> _Excerpt_:
The envoys are scheduled to meet with heads of state, ministers, and representatives from the scientific, education, nonprofit, and business communities to identify opportunities for new partnerships in science and technology. They will investigate opportunities in all areas of science and technology, including math, engineering, health, energy, climate change research, and green technologies. Although the envoys are private citizens, they will share what they learn on these trips with the U.S. Government, and the relationships they build will help reaffirm our renewed commitment to global engagement. This dispatch was filed on Feb. 17.]

After catching a flight out of Washington just a half an hour before the Blizzard of 2010 shuttered National airport for the 2nd time in a week, I arrived to frigid pre-dawn temperatures at Paris’s Charles De Gaulle airport. Before long I was at the residence of the U.S. ambassador to the United Nations Educational, Scientific and Cultural Organization (UNESCO), where I was joined by U.S. Science Envoy Elias Zerhouni. Dr. Zerhouni, former Director of the National Institutes of Health (NIH) and a senior advisor to the Gates Foundation, is the second in a series of Science Envoys being sent by President Obama to build bridges and partnerships with Muslim communities and seek common solutions to global challenges—fulfilling a promise the President made in his New Beginning speech in June in Cairo.

> _Instructions for the task_:
According to the dispatch on the U.S. Science Envoys, which national institution did Elias Zerhouni formerly direct?

> _Recorded information_:

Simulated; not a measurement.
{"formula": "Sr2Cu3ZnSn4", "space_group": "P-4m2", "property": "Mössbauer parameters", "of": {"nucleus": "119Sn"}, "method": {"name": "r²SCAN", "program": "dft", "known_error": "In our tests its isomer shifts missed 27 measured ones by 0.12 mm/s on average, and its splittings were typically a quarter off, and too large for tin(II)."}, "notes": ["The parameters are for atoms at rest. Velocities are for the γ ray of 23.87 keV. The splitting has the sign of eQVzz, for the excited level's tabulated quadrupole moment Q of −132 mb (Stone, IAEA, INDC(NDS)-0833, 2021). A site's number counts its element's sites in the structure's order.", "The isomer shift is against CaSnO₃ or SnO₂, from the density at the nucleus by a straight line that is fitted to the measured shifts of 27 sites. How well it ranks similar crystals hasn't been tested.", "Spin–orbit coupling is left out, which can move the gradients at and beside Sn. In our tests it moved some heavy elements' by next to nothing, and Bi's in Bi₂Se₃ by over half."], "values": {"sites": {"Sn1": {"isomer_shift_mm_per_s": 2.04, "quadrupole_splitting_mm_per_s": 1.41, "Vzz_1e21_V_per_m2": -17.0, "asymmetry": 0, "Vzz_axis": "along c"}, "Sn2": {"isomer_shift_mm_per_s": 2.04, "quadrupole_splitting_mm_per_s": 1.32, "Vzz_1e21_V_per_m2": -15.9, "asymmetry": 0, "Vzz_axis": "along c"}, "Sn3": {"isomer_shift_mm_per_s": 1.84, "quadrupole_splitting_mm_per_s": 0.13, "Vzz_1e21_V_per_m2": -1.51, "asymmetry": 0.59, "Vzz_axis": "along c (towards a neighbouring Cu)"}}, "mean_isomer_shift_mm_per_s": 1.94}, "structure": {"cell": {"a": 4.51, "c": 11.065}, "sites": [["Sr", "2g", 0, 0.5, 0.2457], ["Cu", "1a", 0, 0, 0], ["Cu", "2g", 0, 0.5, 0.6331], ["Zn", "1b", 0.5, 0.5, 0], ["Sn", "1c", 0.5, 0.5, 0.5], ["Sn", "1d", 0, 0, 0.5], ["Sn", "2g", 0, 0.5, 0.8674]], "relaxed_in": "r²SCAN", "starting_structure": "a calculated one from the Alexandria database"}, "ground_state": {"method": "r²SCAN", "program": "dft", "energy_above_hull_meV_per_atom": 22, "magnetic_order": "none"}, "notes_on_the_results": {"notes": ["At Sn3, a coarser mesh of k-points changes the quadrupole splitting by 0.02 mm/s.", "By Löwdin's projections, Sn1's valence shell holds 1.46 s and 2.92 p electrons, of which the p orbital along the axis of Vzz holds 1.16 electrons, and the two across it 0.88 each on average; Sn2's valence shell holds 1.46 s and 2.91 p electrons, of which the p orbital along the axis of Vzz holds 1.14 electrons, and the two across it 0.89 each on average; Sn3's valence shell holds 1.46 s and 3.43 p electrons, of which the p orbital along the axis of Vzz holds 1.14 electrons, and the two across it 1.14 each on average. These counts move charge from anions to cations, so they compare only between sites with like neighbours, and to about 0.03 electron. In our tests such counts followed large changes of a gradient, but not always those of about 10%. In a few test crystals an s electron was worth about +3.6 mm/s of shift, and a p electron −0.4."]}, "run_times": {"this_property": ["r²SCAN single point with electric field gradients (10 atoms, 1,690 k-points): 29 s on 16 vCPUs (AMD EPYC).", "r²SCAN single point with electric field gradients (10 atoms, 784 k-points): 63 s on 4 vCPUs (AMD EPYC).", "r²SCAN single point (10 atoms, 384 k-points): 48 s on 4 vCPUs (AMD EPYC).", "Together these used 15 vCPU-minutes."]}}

> _The answer_:
The National Institutes of Health (NIH).